September 20, 2018

Vostok 2018: Implications for the Japan-US Alliance

AFP/Scanpix
Russian military forces perform a landing during the Vostok-2018 (East-2018) military drills at Klerka training ground on the Sea of Japan coast, outside the town of Slavyanka, some 100km south of Vladivostok, on September 15, 2018.
Russian military forces perform a landing during the Vostok-2018 (East-2018) military drills at Klerka training ground on the Sea of Japan coast, outside the town of Slavyanka, some 100km south of Vladivostok, on September 15, 2018.

On 11 September Russia took the initiative with two major events in its East (Vostok in Russian).

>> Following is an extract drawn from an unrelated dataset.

Properties predicted by machine learning for possibly hypothetical materials (not calculations)

When the β-Ga2O3/β-Al0.25In0.5Ga1.25O3 interface on β-Al1.5In0.5O3(−201) is calculated with an ML model of a dielectric-dependent hybrid with spin–orbit coupling (remark: this method failed a lab check), the hole barrier from the first layer into the second is -0.38 eV. When the KNbO3/Ba0.5Ca0.5TiO3 interface on KTaO3(001) is calculated with an ML model of a dielectric-dependent hybrid with spin–orbit coupling (remark: this method failed a lab check), the hole barrier from the first layer into the second is -0.11 eV. When the BiAlO3/LaAl0.75Sc0.25O3 interface on CaTiO3(001) is calculated with an ML model of a dielectric-dependent hybrid with spin–orbit coupling (remark: this method failed a lab check), the hole barrier from the first layer into the second is 0.90 eV. When β-Al1.25In0.25Ga0.5O3/β-Al1.5In0.5O3 on β-In2O3(010) is calculated with an ML model of a dielectric-dependent hybrid with spin–orbit coupling (remark: this method failed a lab check), the hole barrier from the first layer into the second is 0.13 eV. When the β-(Al0.125Ga0.875)2O3/β-Ga2O3 interface on β-Al1.25In0.5Ga0.25O3(001) is calculated with an ML model of a dielectric-dependent hybrid with spin–orbit coupling (remark: this method failed a lab check), the hole barrier from the first layer into the second is 0.00 eV. We ran an ML model of a dielectric-dependent hybrid with spin–orbit coupling on the β-(Al0.75Ga0.25)2O3/β-AlIn0.25Ga0.75O3 interface on β-Ga2O3(001) (remark: this method failed a lab check) and found that its hole barrier from the first layer into the second is -0.14 eV. When Sr0.5Pb0.5Zr0.25Ti0.75O3/LaSc0.5Lu0.5O3 on K0.5Ag0.5TaO3(001) is calculated with an ML model of a dielectric-dependent hybrid with spin–orbit coupling (remark: this method failed a lab check), the hole barrier from the first layer into the second is 0.51 eV. When the AgTaO3/Ba0.5Pb0.5SnO3 interface on SrTiO3(001) is calculated with an ML model of a dielectric-dependent hybrid with spin–orbit coupling (remark: this method failed a lab check), the hole barrier from the first layer into the second is 0.38 eV. We ran an ML model of a dielectric-dependent hybrid with spin–orbit coupling on the BiScO3/BaSn0.25Ge0.75O3 interface on BiAl0.5Lu0.5O3(001) (remark: this method failed a lab check) and found that its hole barrier from the first layer into the second is 1.04 eV. We ran an ML model of a dielectric-dependent hybrid with spin–orbit coupling on AgNbO3/PbTiO3 on SrTiO3(001) (remark: this method failed a lab check) and found that its hole barrier from the first layer into the second is -0.23 eV. We ran an ML model of a dielectric-dependent hybrid with spin–orbit coupling on the LaGa0.5Bi0.5S3/KTa0.5Sb0.5O3 interface on AgTaO3(001) (remark: this method failed a lab check) and found that its hole barrier from the first layer into the second is 0.88 eV. When SrZrO3/K0.5Na0.5SbO3 on KTa0.25Nb0.75O3(001) is calculated with an ML model of a dielectric-dependent hybrid with spin–orbit coupling (remark: this method failed a lab check), the hole barrier from the first layer into the second is 0.07 eV.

The first was Vostok 2018, a military exercise of unprecedented scale with Chinese participation for the first time. The second was the 4th Eastern Economic Forum (EEF) in Vladivostok, where President Vladimir Putin celebrated an apex of Sino-Russian friendship with President Xi Jinping. Faced with this volatile situation in the Far East, Japan needs to adjust itself and redefine its role in regional security. This article attempts to analyse this challenge with a focus on Russia’s new initiative in the region. It also examines a common challenge of relationship management for the Japan-US alliance.

First and foremost, the scale and scope of Vostok 2018 was unprecedented in the post-Cold War period. Given Russia’s enhanced military readiness and transportation capabilities, Vostok 2018 will have much wider strategic ramifications beyond the Far East. According to General Valery Gerasimov, Chief of the Russian General Staff, 297,000 servicemen took part in the exercise. In addition, Russian field and command exercises were carried out on multiple fronts: in the inland training area in Eastern Military District, plus maritime exercises in the Sea of Okhotsk by the Pacific Fleet and in the Arctic Ocean by the Northern Fleet.

The most prominent feature of Vostok 2018 was the first-ever participation by China. The People’s Liberation Army (PLA) deployed 3,200 troops, the largest number for a military exercise conducted outside its homeland. According to the Russian Ministry of Defence, the PLA and Russian armed forces have formed a “joint operational command system”. Official reports underline the success of the exercise; the Russian Armed Forces and Chinese PLA repelled a “hypothetical” attack and defeated the main enemy forces with their counteroffensives.

Still, we need to bear in mind some limitations and restrictions observed in the exercise. First, its location. It was held at the Tsugol training range in the Trans-Baikal region, an inland site close to Mongolia and northern China. Its remoteness made the exercise less provocative. In addition, Moscow and Beijing reiterated their official policy of not intending to forge a Sino-Russian alliance. In sum, military cooperation between the two countries is strictly limited in nature and scope.

The second point is Russia’s comprehensive approach to the Far East, combining diplomatic, economic and military means. From 11 to 13 September, the 4th EEF was held in Vladivostok, with the Chinese president participating for the first time. This undoubtedly gave the world an impression of an emerging Sino-Russian “honeymoon”. As foreign minister Wang Yi once put it, Chinese relations with Russia are at their “best level in history”. This diplomatic endeavour aims to foster a synergy in bilateral efforts, namely China’s Belt and Road Initiative (BRI) and Russia’s Eurasian Economic Union (EAEU). As President Xi put it during the forum, they share the need “to expand cooperation … to work together against the unilateral approach and trade protectionism” (emphasis added).

A worst-case scenario for Tokyo would be to deal with an emerging Sino-Russian monolith on the northern and southern fronts. Should Russia build up its military presence in the Far East, fully supported by the PLA, this would be well beyond Japan’s military competence. This scenario, however, is not foreseen due to mutual suspicion over border issues and Central Asia. In addition, Japan’s relationship with Russia is relatively stable. Thanks to Russia’s interest in expanding economic ties with Japan, the partnership between the two countries is hardly competitive. More pressing for Japan is to manage its relations with an assertive China while maintaining a stable relationship with Russia. A more desirable policy for Tokyo would be to explore an opportunity to drive a wedge between Moscow and Beijing by manipulating the distrust between the two.

Given the scale of Russia’s Vostok 2018 exercise, we need to reconfirm the value of combined military exercises in the Asia-Pacific region. President Trump, however, has announced a unilateral cancellation of the US joint annual exercises with South Korea following his summit with North Korean leader Kim Jong-un in June. In reality, Japan has no military capability to hedge and balance against Russia on its own. More worrisome is a volatile security environment in the Far East, with repeated provocations by North Korea and China. Tokyo must therefore exploit an opportunity to ensure deeper and wider commitment from the US, in order to counter military pressure from Russia. To implement Washington’s Indo-Pacific Strategy, Japan can provide invaluable capabilities and assets by supporting US forces in Japan and, possibly, in Korea.